Gourds are an integral part of South Indian diet. High on nutrition value on low on fat, these vegetables are easy to digest. They have been a part of convalesence diet or post-illness diet for a long time now. Snake gourd is one of the gourds that has been a part of traditional South Indian cooking. Named after its shape, it is easy to cook and healthy.
One of the dishes that is made with this gourd is a curd salad known in telugu as perugu pachadi. It conisits of curd and South Indian style simple tempering. It is a kindof curd and snake gourd salad with tempering.

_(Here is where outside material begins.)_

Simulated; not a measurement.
{"formula": "Ca3In2Ge3O12", "space_group": "Ia-3d", "property": "band gap", "method": {"name": "HSE06, without phonons or spin–orbit coupling, but for the values that name the coupling", "program": "dft", "known_error": "In our tests on crystals other than halides to which it gave 4 to 6 eV, HSE06 missed 14 measured band gaps by 0.4 eV on average, nearly always too narrow, and 28 edges of absorption by as much, either way."}, "structure": {"cell": {"a": 12.602}, "sites": [["Ca", "24c", 0.125, 0, 0.25], ["In", "16a", 0, 0, 0], ["Ge", "24d", 0.375, 0, 0.25], ["O", "96h", 0.0349, 0.0552, 0.6578]], "relaxed_in": "r²SCAN", "starting_structure": "a calculated one from the Materials Project"}, "values": {"band_gap_eV": 4.6, "gap_type": "direct", "valence_top_at": "Γ", "conduction_bottom_at": "Γ", "least_direct_gap_eV": 4.6, "band_gap_with_spin_orbit_eV": 4.6}, "ground_state": {"method": "r²SCAN", "program": "dft", "energy_above_hull_meV_per_atom": 0, "band_gap_eV": 3.53, "magnetic_order": "none"}, "notes_on_the_results": {"notes": ["Spin–orbit coupling doesn't change the gap in r²SCAN on this structure, and so is taken not to change HSE06's."]}, "run_times": {"this_property": ["HSE06 single point (80 atoms, 2×2×2 k-mesh): 31 s on 32 vCPUs (AMD EPYC).", "r²SCAN+SOC single point with band energies (80 atoms, 3×3×3 k-mesh, with a search for the band edges over many further k-points): 77 s on 16 vCPUs (AMD EPYC).", "Together these used 37 vCPU-minutes.", "Of these, the runs added for a study of the band edges with spin–orbit coupling (methods run: r²SCAN+SOC) used 21 vCPU-minutes.", "A calculation may also rest on runs that weren't added for it."]}}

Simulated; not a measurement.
{"formula": "Rb2CaH4", "space_group": "I4/mmm", "property": "electronic permittivity and Born charges", "method": {"name": "HSE06 perturbation theory, with the ions held, on the structure from r²SCAN", "program": "dft", "known_error": "In our tests of HSE06 on 19 crystals without moments, the electronic permittivity was typically 2% from the measured one, and at worst 35% too low."}, "notes": ["The indices and the reflectance, at normal incidence, hold well below the gap and above the vibrations, and the polarisability is by Clausius and Mossotti's relation. A single permittivity is a mean over directions, and the single index and the reflectance follow from the mean electronic permittivity. The principal indices are listed lowest first, and the birefringence is their spread.", "Tensors have x along a and y in the plane of a and b, and a Born tensor is that of the atom at its site's listed position, with a row for each direction of the field. An element's sites are numbered in the structure's order.", "The structure's stability wasn't tested in HSE06.", "The remaining notes are on the crystal's structure and ground state.", "The gap in r²SCAN is typically 20 to 30% too narrow, by our tests."], "values": {"electronic_permittivity": 2.77, "refractive_index": 1.67, "principal_refractive_indices": [1.658, 1.669, 1.669], "birefringence": 0.011, "reflectance_below_the_gap": 0.062, "electronic_polarisability_Å3_per_formula_unit": 13.2, "electronic_permittivity_tensor": [[2.79, 0, 0], [0, 2.79, 0], [0, 0, 2.75]], "born_charges_e": [{"site": "Rb", "mean": 1.07, "tensor": [[1.07, 0, 0], [0, 1.07, 0], [0, 0, 1.08]]}, {"site": "Ca", "mean": 1.7, "tensor": [[1.76, 0, 0], [0, 1.76, 0], [0, 0, 1.57]]}, {"site": "H1", "mean": -0.93, "tensor": [[-0.87, 0, 0], [0, -1.13, 0], [0, 0, -0.78]]}, {"site": "H2", "mean": -0.99, "tensor": [[-0.95, 0, 0], [0, -0.95, 0], [0, 0, -1.08]]}]}, "structure": {"cell": {"a": 4.481, "c": 14.778}, "sites": [["Rb", "4e", 0, 0, 0.3524], ["Ca", "2a", 0, 0, 0], ["H", "4c", 0, 0.5, 0], ["H", "4e", 0, 0, 0.1558]], "relaxed_in": "r²SCAN", "starting_structure": "a measured one, of the deuterated compound, from the Crystallography Open Database"}, "ground_state": {"method": "r²SCAN", "program": "dft", "energy_above_hull_meV_per_atom": 4, "magnetic_order": "none"}, "run_times": {"this_property": ["HSE06 single point (7 atoms, 25 k-points): 5 s on 16 vCPUs (Intel Xeon).", "HSE06 DFPT permittivity and Born charges with their ground state (7 atoms, 25 k-points, 36-point k-mesh for the field's response in a reduced basis, 320-point k-mesh for the sum of the electric susceptibility, 3×3×3 k-mesh for the exact exchange in that response): 9.0 min on 16 vCPUs (Intel Xeon).", "Together these used 2.4 vCPU-hours."]}}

Here is how it is made.
You would require:
Snake gourd : one medium chopped.
(You can peel the skin from the gourd before chopping, or leave the skin as it is. I prefer to remove the skin, as the cooking time is low, and well knowing the amount of pesticides that are used, I feel better peeling the skin off in this particular dish.)
Curd : 3/4 of a cup or as required beaten well
(It is always good to use thick curd as it gives a better flavour. You can always, ofcourse, add water to the curd before beating. It is a matter of personal choice.)
Tomato – 1 small finely chopped.
(Tomato in this dish is optional. I feel it breaks the momotony of the green colour of this dish. It also provides a good crunch. Hybrid tomato is better than regular tomato as it is a little firmer and retains its shape.)
Salt – to taste.
Chilli powder – to taste
For the tempering:
Urad dal/minappa pappu : 1/4 tsp
Mustard seeds: 1/4 tsp
Cumin seeds/jeera: 1/4 tsp
Broken dry red chilli: 1 small
Fenugreek/methi seeds : a few
(Do not overdo the methi seeds as they will turn the dish bitter)
Asafoetida/hing/inguva: a pinch
Turmeric powder : a pinch
Green chillies : 1 small finely chopped (optional or according to taste)
Curry leaves: a few
Coriander leaves : a few finely chopped for garnish
Here is how you make the dish:
Heat some oil in a pan. Add the chopped gourd pieces to it. Stir. Cover the pan and cook on low flame. We need to allow the pieces to cook from inside instead of frying them.
Keep sprinking some water on the pieces occasionally, stir and cover. This water will help create the steam which will cook the pieces from inside. Once you feel the pieces have been medium cooked remove from the stove. Do not allow them to go too soft. You can sprinkle some salt while cooking the gourd. Allow the pieces to cool down.
Mix the beaten curd well with salt and chilli powder. Add the chopped tomato and cooked gourd pieces. Mix well and keep aside.
* I didnt add tomatoes in the pictures here.
For the tempering:
Heat some oil in a kadhai. Add udad dal to it and fry. Let the dal change colour. Add mustard seeds. Allow to splutter. Add the cumin seeds and let them splutter.
Now add the methi seeds and allow to fry. Add the hing and stir. When the hing starts emanating its aroma, add the turmeric powder, green chillies and curry leaves and fry well. Remove from the flame. Allow to cool a little.
Add the tempering to the beaten curd mix. Mix well.
Check seasoning. Garnish with coriander.
It is always good to chill this dish for sometime in the fridge as chilling enhances the flavour. Serve with rice or chapatis or biryani/pulao.
TIPS:
If you have enough time on hand, you can lightly toast the fenugreek/methi seeds till lightly brown, grind them in a mixie and add the powder to the tempering instead of the methi seeds. This will give an added flavour to the dish.
You can also add chopped spring onion to the dish. This will give a citrusy flavour.